**Task list:**
a. According to the text on business ethics, what are business organisations "nothing but"?
b. Check each statement against the text on business ethics, answering yes if it agrees and no if it does not, and quote the deciding words exactly: (i) Businesses can be ethical and still make profits. (ii) Concern for Task and Concern for Human Beings pull in the same direction. (iii) Less and less interest is being given today to the application of ethical practices in business dealings.

[Opening Document text section]

Many social scientists felt that the deregulation of business would encourage the business to reverse back to its orthodox objective of profit maximization by whatever means including practising unethical conduct. But sooner or the later, a number of incidents around the world proved that businesses should carry out their operations ethically for the sake of basic survival. 

Ethics is a “consideration and application of frameworks, values and principles for developing moral awareness and guiding behaviour and action”. Commonly, ethics is also referred to as “moral, good, right, just and honest. Ethical standards are referred to as the principles or ideals of human conduct.” Thus, ethics implies good character and morality and refers to generally accepted human character and behaviour considered as a desirable by contemporary society.

The nature and concept of Ethics, we can say that Business Ethics is nothing but the application of Ethics in business. Business Ethics proves that businesses can be, and have been, ethical and still make profits. Business Ethics was thought of as being a contradiction of terms. Thankfully, not any more. Today, more and more interest is being given to the application of ethical practices in business dealings and the ethical implications of business.

Human beings have been endowed with the freedom of choice and the means of free will. He can distinguish between good and evil, right and wrong, just and proper. He can distinguish between the end he wishes to pursue and the means to gain that end.

Now, what is true for human beings is also true for business, because business are carried on by human beings only, and business organisations are nothing but formal structures for human beings to carry on their businesses. Moreover, businesses are thought of as being living, growing entities. Thus, businesses also have choices-a choice to maximise their profits and a choice to do good for the society in which they live and operate.

However, at most times, profit maximisation and discharging of social responsibilities at the maximum limit, cannot be carried on simultaneously. One is bound to affect the other. For example, Concern for Task (Productivity) and Concern for Human Beings (workers) are bound to pull each other in opposite directions. It is difficult, if not impossible, to maximise both together.

[Closing Document text section]
[Opening Supplied records section]

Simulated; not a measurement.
{"formula": "SrInSnH", "space_group": "P3m1", "property": "Bader charges", "method": {"name": "r²SCAN+rVV10, with Bader's analysis of the density", "program": "our DFT code", "known_error": "In our tests on over 100 crystals, our DFT code's and VASP's mean charges of an element differed by 0.01 e in the median, and by about 0.3 e at most, in perchlorates, where our DFT code's match a calculation with all the electrons."}, "notes": ["A Bader charge is not an oxidation state: in a salt it's usually smaller, and in an alloy it also counts how the atoms share the space.", "Our own script averages the atoms' charges, and gives any maximum of the density on a bond between two like atoms of a non-metal or metalloid to those atoms.", "The values leave out spin–orbit coupling.", "The remaining notes are on the crystal's structure and ground state.", "With spin–orbit coupling a gap in r²SCAN+rVV10 is usually too narrow, so it needn't be nearer the real one than the gap without."], "caution": "The crystal's structure or ground state is in some doubt; see the notes after the results.", "structure": {"cell": {"a": 4.653, "c": 5.185}, "sites": [["Sr", "1a", 0, 0, 0], ["In", "1b", "1/3", "2/3", 0.4262], ["Sn", "1c", "2/3", "1/3", 0.5816], ["H", "1b", "1/3", "2/3", 0.0571]], "relaxed_in": "r²SCAN+rVV10", "starting_structure": "a calculated one, made by putting other elements into a structure from the Materials Project or the Crystallography Open Database and relaxing it with the learned potential PET-OMat"}, "values": {"mean_charges_e": {"Sr": 1.44, "In": 0.05, "Sn": -0.92, "H": -0.58}, "mean_basin_volumes_Å3": {"Sr": 21.0, "In": 26.6, "Sn": 39.1, "H": 10.5}}, "ground_state": {"method": "r²SCAN+rVV10", "program": "our DFT code", "energy_above_hull_meV_per_atom": 0, "magnetic_order": "none"}, "notes_on_the_results": {"notes": ["The remaining notes are on the crystal's structure and ground state.", "At its size, the gap in r²SCAN+rVV10 is typically 20 to 40% too narrow, by our tests, and can be under half the real one."]}, "run_times": {"this_property": ["Our DFT code, r²SCAN+rVV10 single point with Bader charges (4 atoms, 448 k-points): 14 s on 4 vCPUs (Intel Xeon)."]}}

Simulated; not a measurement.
{"formula": "BaBe2SnCl8", "space_group": "R-3", "property": "band gap", "method": {"name": "HSE06, without phonons or spin–orbit coupling, but for the values that name the coupling", "program": "dft"}, "notes": ["HSE06's band edges were sought on its k-mesh, at points where the ground state's bands lie at or near their edges, and where its own levels pointed to a narrower gap. So a place that symmetry doesn't fix is usually taken from those bands, and is only rough.", "The change that spin–orbit coupling makes to the gap is from HSE06 made self-consistent with it.", "Coordinates of k are in the reciprocal axes of the conventional cell."], "structure": {"cell": {"a": 6.132, "c": 26.258}, "sites": [["Ba", "3a", 0, 0, 0], ["Be", "6c", 0, 0, 0.2555], ["Sn", "3b", 0, 0, 0.5], ["Cl", "6c", 0, 0, 0.3317], ["Cl", "18f", 0.0031, 0.3762, 0.4359]], "relaxed_in": "r²SCAN+rVV10", "starting_structure": "a calculated one from the Alexandria database"}, "values": {"band_gap_eV": 4.79, "gap_type": "indirect", "valence_top_at": "near k = (0.15, 0.1, 0.2)", "conduction_bottom_at": "zone-boundary point k = (0.5, 0, 0.5)", "least_direct_gap_eV": 4.85, "least_direct_gap_at": "zone-boundary point k = (0, 0, 1.5)", "band_gap_with_spin_orbit_eV": 4.54, "least_direct_gap_with_spin_orbit_eV": 4.6}, "ground_state": {"method": "r²SCAN+rVV10", "program": "dft", "energy_above_hull_meV_per_atom": 22, "band_gap_eV": 4.15, "band_gap_with_spin_orbit_eV": 3.9, "magnetic_order": "none"}, "notes_on_the_results": {"on_the_method": {"known_error": "In our tests on ten ionic halides to which it gave 4 to 6 eV, HSE06 was 1.1 to 2.6 eV narrower than the measured band gap."}}, "run_times": {"this_property": ["HSE06 single point with band energies, 2 runs (12 atoms): 12 s (16 k-points, bands at 3 k-points) and 18 s (25 k-points, bands at 4 k-points) on 16 vCPUs (Intel Xeon).", "HSE06+SOC single point with band energies (12 atoms, 16 k-points, bands at 3 k-points): 1.8 min on 16 vCPUs (Intel Xeon).", "Together these used 37 vCPU-minutes."]}}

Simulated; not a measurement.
{"formula": "NdRu2P2", "space_group": "I4/mmm", "property": "surface energy and work function", "of": {"face": "(1 0 1)", "termination": "P, with Ru at 0.42 Å beneath it as cut"}, "method": {"name": "r²SCAN on a slab", "program": "our DFT code", "known_error": "In our r²SCAN tests, work functions were 0.2 eV too low on average and up to 0.7 (37 faces of 16 crystals), and five elements' mean surface energies within 21% of measurement; compounds' are untested."}, "notes": ["The surface stress is rough: in our test on one face of a metal, it went from 0.8 to 1.9 N/m with the mesh and the thickness.", "The cut breaks 17.8 Nd–P (3.19 Å), 8.9 Nd–Ru (3.29 Å), 8.9 Ru–P (2.32 Å) and 8.9 Ru–Ru (2.85 Å) bonds per nm², for the two new faces together.", "The slab is bare and stoichiometric. A learned potential (PET-OMat) chose its cut and starting positions, from which r²SCAN relaxed it. A reconstruction may have been missed, and no other thickness was tried.", "The remaining notes are on the crystal's structure and ground state.", "Nd is calculated as trivalent, with its 4f electrons held in the core, so their moment and levels are left out. Its PAW file is pslibrary's, regenerated with an added f projector that was set by agreement with VASP."], "structure": {"cell": {"a": 4.027, "c": 10.419}, "sites": [["Nd", "2a", 0, 0, 0], ["Ru", "4d", 0, 0.5, 0.25], ["P", "4e", 0, 0, 0.3611]], "relaxed_in": "r²SCAN", "starting_structure": "a calculated one from the Materials Project", "slab": {"atoms": 20, "thickness_A": 15.0, "surface_cell": {"a": 4.03, "b": 5.94, "gamma": 109.8}}}, "values": {"surface_energy_J_per_m2": 1.65, "work_function_eV": 4.75, "tensile_surface_stress_averaged_over_directions_N_per_m": 2.4, "outer_atoms_move_out_from_slab_middle_A": {"P": 0.0}}, "ground_state": {"method": "r²SCAN", "program": "our DFT code", "energy_above_hull_meV_per_atom": 0, "magnetic_order_without_4f_moments": "none"}, "run_times": {"this_property": ["The learned potential PET-OMat, first guess at the structure, which DFT may not use (5 atoms): 10 s on 4 vCPUs (Intel Xeon).", "The learned potential PET-OMat, screening and relaxations of candidate slabs, 3 runs (at most 112 atoms): from 49 s (1 face) to 2.1 min (12 faces) on 16 vCPUs (AMD EPYC), summing to 3.9 min.", "Our DFT code, r²SCAN relaxation in a fixed cell, 4 runs (cell with vacuum): from 19 s (15 atoms, 81 k-points, 5 steps) to 84 s (30 atoms, 45 k-points, 9 steps) on 16 vCPUs (AMD EPYC), summing to 2.9 min.", "Our DFT code, r²SCAN single point, 4 runs: from 43 s (5 atoms, 2,548 k-points) to 63 s (5 atoms, 2,450 k-points) on 4 vCPUs (AMD EPYC), summing to 3.8 min.", "Our DFT code, r²SCAN single point, 4 runs: from 29 s (20 atoms, 196 k-points, cell with vacuum) to 76 s (30 atoms, 98 k-points, cell with vacuum) on 16 vCPUs (AMD EPYC), summing to 3.3 min.", "Together these used 2.9 vCPU-hours.", "These runs were for 4 cuts of its faces together."]}}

[Closing Supplied records section]

**Numbered responses:**
a. Formal structures for human beings to carry on their businesses.

b.
(i) Yes: "businesses can be, and have been, ethical and still make profits".
(ii) No: "bound to pull each other in opposite directions".
(iii) No: "more and more interest is being given to the application of ethical practices in business dealings".